Fischer Coachworks Nearing Production of GTB-40 PHEV Bus

Fischer Coachworks GTB-40

In brief: Fischer Coachworks, the new iteration of the century-old auto body company, is planning to enter limited production for their GTB-40 plug-in hybrid electric transit bus in 2010.

Vehicle in the news

Make/Model: GTB-40 Mass Transit Bus
Manufacturer: Fischer Coachworks

The word

Fischer Coachworks GTB-40

Over a 100 years ago, a company called Fischer Body was formed to make auto body parts and panels for General Motors. The company made the phrase "Body by Fischer" popular in GM ads.

Over time, the company was absorbed into General Motors, who let the name and trademarks lapse. Finally, a century later, a grandson of one of the original founders, Gregory Fischer, has re-started the company as Fischer Coachworks.

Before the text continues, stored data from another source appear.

Calculations on Te-site P in Pd₆SnTe₂ [P6̄2m, #189] (1/6 substitution) with HSE06 hybrid DFT yield a density of states within about 0.4 eV of the Fermi level of 0.348 states/eV per atom.
With HSE06 hybrid DFT, we obtain for Mn-site Ru in MnGa₄ [R3̄m, #166] (1/6 substitution) a density of states within about 0.4 eV of the Fermi level of 0.223 states/eV per atom, a spin polarisation near the Fermi level of 6.19 %, a net spin moment of the cell of 0.407 μB and a largest spin moment on one atom of 2.776 μB.
Calculations on O-site Si (site 1 of 2) in SrNi₄O₈ [R3̄m, #166] (1/16 substitution) with GGA-PBEsol yield a density of states within about 0.4 eV of the Fermi level of 0.518 states/eV per atom, a spin polarisation near the Fermi level of 30.14 %, a net spin moment of the cell of 7.756 μB and a largest spin moment on one atom of 1.258 μB.
Calculations on Ti₃Co₄Al [P4/mmm, #123] with r2SCAN+rVV10 yield a density of states within about 0.4 eV of the Fermi level of 0.400 states/eV per atom, a spin polarisation near the Fermi level of 81.84 % and a largest spin moment on one atom of 1.183 μB.
With MS-PBEl, we obtain for Ni-site Ag (site 2 of 2) in MgNi₂AsO₆ [R3, #146] (1/8 substitution) a density of states within about 0.4 eV of the Fermi level of 0.166 states/eV per atom, a spin polarisation near the Fermi level of 83.93 %, a net spin moment of the cell of 9.001 μB and a largest spin moment on one atom of 1.516 μB.
Calculations on Ge-site Sn in Y₅Ge₃C [P6₃/mcm, #193] (Sn doping level: 8.33%) with r2SCAN meta-GGA yield a density of states within about 0.4 eV of the Fermi level of 0.453 states/eV per atom.
Calculations on ZrCoHg [P6̄2m, #189] with GGA-PBEsol yield a density of states within about 0.4 eV of the Fermi level of 0.982 states/eV per atom, a spin polarisation near the Fermi level of -4.11 %, a shear modulus (Hill average) of 27.43 GPa, a Young's modulus (Hill average) of 77.60 GPa, an elastic constant C11 of 177.8 GPa and an elastic constant C12 of 160.3 GPa.
With vdW-DF3-opt1, we obtain for a neutral Ti-on-Nb antisite (site 2 of 3) in Zr2TiNb3N6 [P3m1] (48-atom cell) a density of states within about 0.4 eV of the Fermi level of 0.382 states/eV per atom.
Calculations on RuNiCu₂Al₄ [Amm2, #38] with HISS yield a density of states within about 0.4 eV of the Fermi level of 0.208 states/eV per atom.
Calculations on W-site Ag (15-fold site) in W₅Si₃ (pentatungsten trisilicide) [C2/c, #15] (1/20 substitution) with HSE12s yield a density of states within about 0.4 eV of the Fermi level of 0.419 states/eV per atom.
Calculations on Au₂CuSn₃ [C2/m, #12] with HSE06 hybrid DFT yield a density of states within about 0.4 eV of the Fermi level of 0.316 states/eV per atom.
Calculations on Co-site Ti in fluorite-type cobalt disilicide [Fm3̄m, #225] (1/8 substitution) with HSE06 hybrid DFT yield a density of states within about 0.4 eV of the Fermi level of 0.206 states/eV per atom.
With r2SCAN+rVV10, we obtain for Ca₃CrN₃ [Cmcm, #63] a density of states within about 0.4 eV of the Fermi level of 0.138 states/eV per atom and a spin polarisation near the Fermi level of 62.72 %.
With rVV10, we obtain for Te-site Br (site 4 of 9) in InSb₅Te₉ [Cm, #8] (Br doping level: 11.1%) a density of states within about 0.4 eV of the Fermi level of 0.242 states/eV per atom.
With GAM, we obtain for NbWIrO9 [P3] a density of states within about 0.4 eV of the Fermi level of 0.402 states/eV per atom.
With TASK, we obtain for a neutral vacancy on the Al sublattice (next to 9 Al and 3 Zn) in Zn₂Ga₃Al₆ [R3̄m, #166] (cell size N_atoms = 44) a density of states within about 0.4 eV of the Fermi level of 0.318 states/eV per atom.
Calculations on Rh-site Ag in WRh₃ [P6₃/mmc, #194] (1/18 substitution) with optB88-vdW yield a density of states within about 0.4 eV of the Fermi level of 0.700 states/eV per atom.
Calculations on Ca-site La in CaYNi₂As₂ [P3̄m1, #164] (1/4 substitution) with r2SCAN+SOC yield a density of states within about 0.4 eV of the Fermi level of 0.472 states/eV per atom.
Calculations on MgScNi [P4/mmm, #123] with DFT-LDA yield a density of states within about 0.4 eV of the Fermi level of 0.659 states/eV per atom.
Calculations on La-site Ca (site 3 of 5) in La₁₂In₃Al [P4/mmm, #123] (1/24 substitution) with r2SCAN meta-GGA yield a density of states within about 0.4 eV of the Fermi level of 1.142 states/eV per atom.
With HSE06 hybrid DFT, we obtain for La₂Pt₂Mg [P4/mbm, #127] a density of states within about 0.4 eV of the Fermi level of 0.616 states/eV per atom.
Calculations on Au-site Ag in AuAl [Pnma, #62] (Ag doping level: 25%) with r2SCAN+rVV10 (remark: doubtful: the cells may differ in a second way, such as a distortion that only some of them made, so their differences needn't come from the stated change) yield a density of states within about 0.4 eV of the Fermi level of 0.206 states/eV per atom.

The company has been quietly working on a plug-in electric hybrid mass transit bus they're calling the GTB-40 Mass Transit. Their goal has been to take a standard bus design and then reduce its weight by half while adding a hybrid power train and short-range plug-in electric capability.

That goal is near to being reached as the GTB-40 body is made of 30T stainless steel from AK Steel Company. That monocoque alloy is helping reduce the body weight by 50% while the bus itself is built to be an organic unit whose structure holds it together, similar to aircraft design.

Because the bus is so light, other lighter components can also be used, including smaller wheels and tires, lighter suspension, and lighter drive train components.

The bus is powered by a battery-dominant serial hybrid propulsion system that works similarly in concept to the Chevrolet Volt, though the two vehicles are unrelated.

The first buses will be on the road with the Mass Transit Authority in Flint, Michigan next year, funded by a Department of Transportation grant of $2.2 million to the authority.

And so ...

Cutting fuel consumption by almost 50% versus its diesel counterparts, the GTB-40 is certainly a big step towards more air-friendly mass transit.